Rolling Stone magazine– already in shambles and discredited after their UVA rape story debacle– is at it again.
Always ready with a top 100 list to get publicity, this time the moribund mag has published a list of the top 100 songwriters — presumably of the rock era since the Gershwins and Cole Porter are MIA.
But also missing are quite a few important songwriters of the rock era– and it’s very embarrassing. Completely omitted: Eric Clapton, Sting, Aretha Franklin, David Byrne, and Cat Stevens, among others.
This means that “Layla,” “Every Breath You Take,” and “Peace Train” didn’t rate among Jann Wenner’s editors. LOL.
Also missing: Carly Simon, Phil Collins, Peter Gabriel, Bob Seger, Billy Preston, Cyndi Lauper, The Doors, Jefferson Airplane, Steven Tyler and Joe Perry, Jon Bon Jovi, Crosby Stills or Nash. (Neil Young, of course, made it without fail.)
Who made the cut? How about Radiohead? Can you hum any of their songs? How about their only actual hit “Creep”? The song was actually pinched from the Hollies’ “The Air That I Breathe.” They now share songwriting credit and royalties. Also included are The Notorious BIG and Jay Z. Huh? This is a list of songwriters.
Madonna? She’s relied totally on producers and co-writers. She’s never actually written a song. All of her original hits, like “Material Girl” and “Like a Virgin,” were composed by professional songwriters. She’s ranked AHEAD of James Taylor and Gamble & Huff. Okay? What?

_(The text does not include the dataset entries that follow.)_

Simulation summary

Ti13Se8S18 (space group P-3); r²SCAN+rVV10; magnetic moment 0.00 Bohr magnetons per atom
ScAgSi (space group F-43m); r²SCAN; magnetic moment 0.00 Bohr magnetons per atom
AgFe(CO3)(SeO3) (space group R3); r²SCAN+U+rVV10; magnetic moment 0.00 Bohr magnetons per atom
Mo2FeAl3 (space group R-3m); r²SCAN; magnetic moment 0.27 Bohr magnetons per atom
Tl2Nb2O7 (space group Fd-3m); r²SCAN+rVV10; magnetic moment 0.00 Bohr magnetons per atom
Ti21W2O48 (space group P2/m); r²SCAN+U; magnetic moment 0.00 Bohr magnetons per atom
GaAl3Sb3As (space group Pmn21); r²SCAN+rVV10; magnetic moment 0.00 Bohr magnetons per atom
CuZnGa2Si3BN8 (space group Pc); HSE; magnetic moment 0.00 Bohr magnetons per atom
Zn2Pt3O8 (space group P4332); r²SCAN; magnetic moment 0.00 Bohr magnetons per atom
O3-cobalt dioxide; HSE06+D3; magnetic moment 0.00 Bohr magnetons per atom
Fe5Co6Si (space group Immm); r²SCAN; magnetic moment 2.11 Bohr magnetons per atom
ZnSc2Ga2O7 (space group P3m1); r²SCAN; magnetic moment 0.00 Bohr magnetons per atom
TiTa2Sb(PO4)6 (space group R3); r²SCANh; magnetic moment 0.00 Bohr magnetons per atom
Cs4Ga2(NH2)(OH)2F7 (space group P1); HSE; magnetic moment 0.00 Bohr magnetons per atom
Mn2IrB2 (space group Cmmm); r²SCAN; magnetic moment 0.00 Bohr magnetons per atom
Zr3N4 (space group C2/m); r²SCAN; magnetic moment 0.00 Bohr magnetons per atom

DFT results

When V2Ga5 (P4/mbm) is calculated with r2SCAN meta-GGA, the formation energy is -0.30 eV/atom. As measured, it has a formation enthalpy of -116 kJ/mol (powder, 298 K, direct synthesis calorimetry).
We ran DFT (PBEsol) on ScNbN2 (#166) and found that its formation energy is -1.72 eV/atom.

We ran DFT-PBE on hexagonal PtAu (P-6m2) (ε_biax = +2.25% in the (0001) plane) (remark: doubtful) and found that its electronic density of states near the Fermi level (within about 0.2 eV) is 0.601 states/eV per atom and its E(ε) − E(0) is 14.15 meV per atom.
When monoclinic Cd5Hg3Te8 (Cm) is calculated with Stillinger-Weber (force field), the volume per atom is 34 Å3/atom.
When orthorhombic Si3GeO8 (Cmmm) is calculated with MACE-MPA-0+D3(BJ) (machine-learned potential), the formation energy per atom is -2.6 eV atom⁻¹.
When rhombohedral PrTiO3 (R-3c) (ε_biax = -2% in the (0001) plane) is calculated with PET-OMat-S (machine-learned potential), the volume per atom is 12 Å3/atom.
We ran PW91 on Sr2AlTaO6 (P4/mmm) and found that its volume per atom is 12 Å3/atom.
When rhombohedral SnSi4C5 (R3m) (uniaxial strain ε = -0.8% along [0001]) is calculated with DFT-PBE, the lattice parameter along the a axis is 3.195 angstrom, the cell parameter along the c axis is 39.12 angstrom, the D_calc is 4.192 g/cm³, the mean nearest-neighbor separation is 1.903 angstrom, the shortest Si–neighbor distance in the first coordination shell is 1.849 angstrom and the largest Si–ligand distance in the first coordination shell is 1.943 angstrom.
We ran rev-vdW-DF2 on body-centered cubic Ru and found that its electronic density of states near the Fermi level (within about 0.2 eV) is 1.961 states/eV per atom and its Fermi-surface average of vF is 3.687 10⁵ m/s.
When rhombohedral Sc3InS3Se3 (R3m) is calculated with PBE+D3(BJ), the volume per atom is 23 Å3/atom.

First-principles data

hcp Rh(11-20) surface, slab thickness = 5.5 Å by DFT-LDA -> DOS near EF (about ±0.2 eV) 2.130 states/eV per atom
Be3Ga (P-6m2, #187), neutral antisite Be on the Ga sublattice (BeGa), 48-site supercell, μ_Be at the Be-rich limit by DFT (PBEsol) (remark: doubtful) -> E_form 0.70 eV
FeB-type TiSi (Pnma), (100) surface, 6.5 Å film by DFT (PBE) -> surface energy per unit area 2.29 J/m^2
WSSe (R3m), sheet, 2 layers by PBE+D3(BJ) -> mean NN distance 2.454 angstrom, geometric thickness (center to center of the outermost atoms) 9.475 angstrom, average interlayer distance d 6.213 angstrom
rhombohedral WS2 by DFT-LDA -> theoretical lowest direct bandgap 1.908 eV; vs experiment: smallest direct gap 2.06 eV (3R, 77 K, A exciton transition energy, exciton binding not added)
layered perovskite Sr2VO4(0 0 1) surface, slab thickness = 6.3 Å by HSE06 hybrid DFT -> largest on-site spin moment 0.799 μ_B
NbMoS2Se2 (P-6m2), neutral Mo-on-Se antisite, 24-atom cell by rev-vdW-DF2 -> DOS near EF (about ±0.4 eV) 0.463 states/eV per atom
FeCl2 (P42/mnm, #136) by DFT-LDA (remark: not the ground state) -> theoretical Eg 0.00 eV
Li8Na4Hg3Pb (Pm-3m, #221) by AM05 (remark: doubtful: it includes the strain energy of another functional's geometry) -> mixing energy relative to Li2NaPb and Li2NaHg in the Fm-3m structure 7.325 meV per atom
PtPdTe4 (P21/c, #14) by PET-MAD-S 1.6+D3(BJ) (machine-learned potential) (remark: without LO-TO splitting) -> ω_max(Γ) 154 cm-1
Nb4C3N2 (C2/m, #12) by r2SCAN meta-GGA -> DOS near EF (about ±0.4 eV) 0.203 states/eV per atom
ordered PbSe0.25Te0.75 (P4/mmm, #123), Sb atom occupying a Te lattice site (SbTe) (site 2 of 2), doped with 16.7% antimony by r2SCAN meta-GGA -> a-axis lattice constant 4.537 angstrom, c 12.93 angstrom, mean dopant-site bond length (CN = 6) 3.234 angstrom, ΔV/V (per-atom volumes) -1.039 %
PtSeTe(11-20) surface (P3m1, #156), slab thickness = 7.8 Å by DFT (PBE) -> surface energy per unit area 0.77 J/m^2
ordered LiSn0.25Ge0.75NO (P1, #1) by MACE-MPA-0 (machine-learned potential) -> cell volume per atom 11.9 Å³ per atom
3R-MoS2 (R3m), sheet, 3 layers by HSE06 hybrid DFT -> theoretical Eg 1.57 eV
ordered Sn0.5Ge0.5(11-20) surface (P3m1, #156), H-terminated 8.6 Å slab by r2SCAN meta-GGA -> surface energy γ relative to the bulk crystal and gas-phase H2 0.300 J/m^2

Calculations on O vacancy near the amorphous HfO2/amorphous In3GaZn2O8 interface (a-In3GaZn2O8 side of interface 1, d = 6.4 Å) with r2SCAN meta-GGA (remark: one site in one model; a metastable level in HSE06; the glass itself may hold the carrier; the same calculation in HSE06 missed its lab check) yield a transition level above valence band of amorphous In3GaZn2O8 (+1/0) of 1.08 eV.
Calculations on O vacancy with added N near the amorphous Al2O3/amorphous In3GaZn2O8 interface (a-In3GaZn2O8 side of interface 1, d = 2.6 Å) with HISS (remark: one site in one model; a metastable level in HSE06; includes a wider rearrangement of the stack; the same calculation in HSE06 missed its lab check) yield a transition level above valence band of amorphous In3GaZn2O8 (0/-1) of 1.92 eV.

Sting is a particularly egregious if not for “Every Breath You Take” but for the Police’s dozen or so top hits and his songs like “Fragile,” “If Ever I Lose My Faith in You,” and “Fields of Gold.” What really stings is that Rihanna, Bruno Mars, and many current acts have appropriated Sting’s sound for their hits.
Clapton? Not just “Layla,” but every thing from “Tears in Heaven” to “Sunshine of Your Love.” Hello?
Aretha? She only wrote “Think,” “Rock Steady,” “Daydreaming,” “Call Me,” “Since You’ve Been Gone,” and “Who’s Zoomin Who.”
David Byrne? The Talking Heads? Jann, baby, you are out of it.
Of course, Rolling Stone is a joke at this point. Who takes it seriously, especially after the UVA episode? But this is really the last straw. Bleh.